## Problem to solve
List every item whose carrying amount, according to the text on Bois d’Arc Energy’s financial statements, approximates fair value due to short maturity.

## Text under study
[Start of Attachment]

Use of Estimates in the Preparation of Financial Statements
      The preparation of financial statements in conformity with generally accepted accounting principles requires management to make estimates and assumptions that affect the reported amounts of assets and liabilities and disclosure of contingent assets and liabilities at the date of the financial statements and the reported amounts of revenues and expenses during the reporting period. Actual amounts could differ from those estimates. Changes in the future estimated oil and natural gas reserves or the estimated future cash flows attributable to the reserves that are utilized for impairment analysis could have a significant impact on the future results of operations.
Concentration of Credit Risk and Accounts Receivable
      Financial instruments that potentially subject the Company to a concentration of credit risk consist principally of cash and cash equivalents, and accounts receivable. Bois d’Arc Energy places its cash with high credit quality financial institutions and its derivative financial instruments with financial institutions and other firms that management believes have high credit rating. Substantially all of Bois d’Arc Energy’s accounts receivable are due from either purchasers of oil and natural gas or participants in oil and natural gas wells for which Bois d’Arc Energy serves as the operator. Generally, operators of oil and natural gas wells have the right to offset future revenues against unpaid charges related to operated wells. Oil and gas sales are generally unsecured. The Company’s credit losses consistently have been within management’s expectations. Bois d’Arc Energy has not had any credit losses in the past and believes its accounts receivable are fully collectable. Accordingly, no allowance for doubtful accounts has been provided.
Fair Value of Financial Instruments
      The carrying amounts of cash and cash equivalents, accounts receivable, other current assets, accounts payable, accrued expenses and payable to parent company approximate fair value due to the short maturity of these instruments.

[End of Attachment]

## Information

[Start of Attachment]

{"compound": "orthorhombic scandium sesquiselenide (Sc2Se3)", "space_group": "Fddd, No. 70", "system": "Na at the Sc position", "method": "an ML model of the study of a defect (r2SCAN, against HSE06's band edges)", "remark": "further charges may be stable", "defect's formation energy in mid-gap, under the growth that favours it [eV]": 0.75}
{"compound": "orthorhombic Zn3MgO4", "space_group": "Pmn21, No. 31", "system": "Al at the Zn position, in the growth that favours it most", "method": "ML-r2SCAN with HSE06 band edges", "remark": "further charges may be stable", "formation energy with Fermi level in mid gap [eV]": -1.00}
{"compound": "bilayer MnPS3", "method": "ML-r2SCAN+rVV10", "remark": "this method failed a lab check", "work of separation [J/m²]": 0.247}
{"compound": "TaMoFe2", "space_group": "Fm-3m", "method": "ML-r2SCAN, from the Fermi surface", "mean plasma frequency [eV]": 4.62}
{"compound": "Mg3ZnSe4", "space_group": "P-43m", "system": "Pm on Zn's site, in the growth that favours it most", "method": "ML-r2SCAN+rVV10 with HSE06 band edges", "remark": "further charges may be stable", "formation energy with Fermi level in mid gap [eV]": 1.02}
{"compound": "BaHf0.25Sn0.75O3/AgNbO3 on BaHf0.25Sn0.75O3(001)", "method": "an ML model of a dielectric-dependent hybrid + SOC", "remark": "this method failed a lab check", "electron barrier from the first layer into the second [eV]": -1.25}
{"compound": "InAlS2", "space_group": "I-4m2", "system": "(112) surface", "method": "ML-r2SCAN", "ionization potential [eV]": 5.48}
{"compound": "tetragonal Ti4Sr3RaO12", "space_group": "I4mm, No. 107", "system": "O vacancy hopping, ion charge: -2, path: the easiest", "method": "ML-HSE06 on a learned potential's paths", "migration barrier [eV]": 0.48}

[End of Attachment]
[Start of Attachment]

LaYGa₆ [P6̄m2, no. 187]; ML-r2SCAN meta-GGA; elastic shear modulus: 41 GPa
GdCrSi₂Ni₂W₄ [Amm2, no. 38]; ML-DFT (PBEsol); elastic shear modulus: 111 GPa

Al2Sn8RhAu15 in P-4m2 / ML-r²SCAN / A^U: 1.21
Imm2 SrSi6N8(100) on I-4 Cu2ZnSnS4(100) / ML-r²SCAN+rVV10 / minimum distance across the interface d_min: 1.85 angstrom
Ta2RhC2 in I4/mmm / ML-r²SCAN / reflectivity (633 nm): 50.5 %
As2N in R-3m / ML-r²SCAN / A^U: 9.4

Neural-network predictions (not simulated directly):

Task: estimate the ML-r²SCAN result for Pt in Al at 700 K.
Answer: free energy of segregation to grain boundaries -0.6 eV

[End of Attachment]
[Start of Attachment]

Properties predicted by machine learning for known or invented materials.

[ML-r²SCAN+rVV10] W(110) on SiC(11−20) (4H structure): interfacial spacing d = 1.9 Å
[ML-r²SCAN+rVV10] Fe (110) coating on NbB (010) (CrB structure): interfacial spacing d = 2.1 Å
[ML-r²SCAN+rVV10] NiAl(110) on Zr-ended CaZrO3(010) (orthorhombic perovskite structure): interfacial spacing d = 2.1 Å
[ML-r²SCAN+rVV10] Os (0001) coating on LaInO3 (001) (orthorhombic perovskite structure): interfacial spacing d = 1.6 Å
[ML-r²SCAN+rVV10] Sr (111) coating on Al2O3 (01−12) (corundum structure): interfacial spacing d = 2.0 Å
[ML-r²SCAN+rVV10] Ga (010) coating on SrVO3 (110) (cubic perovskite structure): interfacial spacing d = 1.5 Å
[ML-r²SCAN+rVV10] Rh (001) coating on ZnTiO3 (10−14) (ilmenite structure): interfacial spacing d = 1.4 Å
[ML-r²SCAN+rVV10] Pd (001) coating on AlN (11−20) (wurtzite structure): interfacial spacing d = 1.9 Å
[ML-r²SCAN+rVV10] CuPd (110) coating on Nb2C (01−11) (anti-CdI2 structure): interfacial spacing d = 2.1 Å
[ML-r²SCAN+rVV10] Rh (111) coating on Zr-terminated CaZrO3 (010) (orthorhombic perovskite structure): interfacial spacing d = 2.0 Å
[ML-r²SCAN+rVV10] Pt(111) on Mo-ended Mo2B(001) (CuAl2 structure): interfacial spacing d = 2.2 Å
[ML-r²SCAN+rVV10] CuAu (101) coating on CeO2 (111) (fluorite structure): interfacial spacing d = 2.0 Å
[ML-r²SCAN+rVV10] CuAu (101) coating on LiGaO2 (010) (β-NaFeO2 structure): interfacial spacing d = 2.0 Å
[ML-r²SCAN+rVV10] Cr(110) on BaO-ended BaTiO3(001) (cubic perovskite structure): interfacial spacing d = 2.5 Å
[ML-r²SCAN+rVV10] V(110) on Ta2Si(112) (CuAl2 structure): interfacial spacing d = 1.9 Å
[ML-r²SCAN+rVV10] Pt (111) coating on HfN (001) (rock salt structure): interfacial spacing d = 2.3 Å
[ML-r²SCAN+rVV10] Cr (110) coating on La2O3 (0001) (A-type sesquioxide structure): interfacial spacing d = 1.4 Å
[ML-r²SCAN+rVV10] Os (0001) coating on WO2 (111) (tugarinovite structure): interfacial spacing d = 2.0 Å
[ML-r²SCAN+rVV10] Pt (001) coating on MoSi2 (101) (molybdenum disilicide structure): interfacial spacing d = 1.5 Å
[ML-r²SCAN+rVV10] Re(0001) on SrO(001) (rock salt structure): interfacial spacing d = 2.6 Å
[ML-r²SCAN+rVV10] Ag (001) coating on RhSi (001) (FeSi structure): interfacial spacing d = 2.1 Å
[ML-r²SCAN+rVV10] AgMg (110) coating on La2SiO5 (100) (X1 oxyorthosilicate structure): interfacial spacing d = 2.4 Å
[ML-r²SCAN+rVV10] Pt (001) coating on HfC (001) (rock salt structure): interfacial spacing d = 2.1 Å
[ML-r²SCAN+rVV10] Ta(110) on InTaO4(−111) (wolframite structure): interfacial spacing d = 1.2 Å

[End of Attachment]

## Finished exercise
Cash and cash equivalents; accounts receivable; other current assets; accounts payable; accrued expenses; payable to parent company.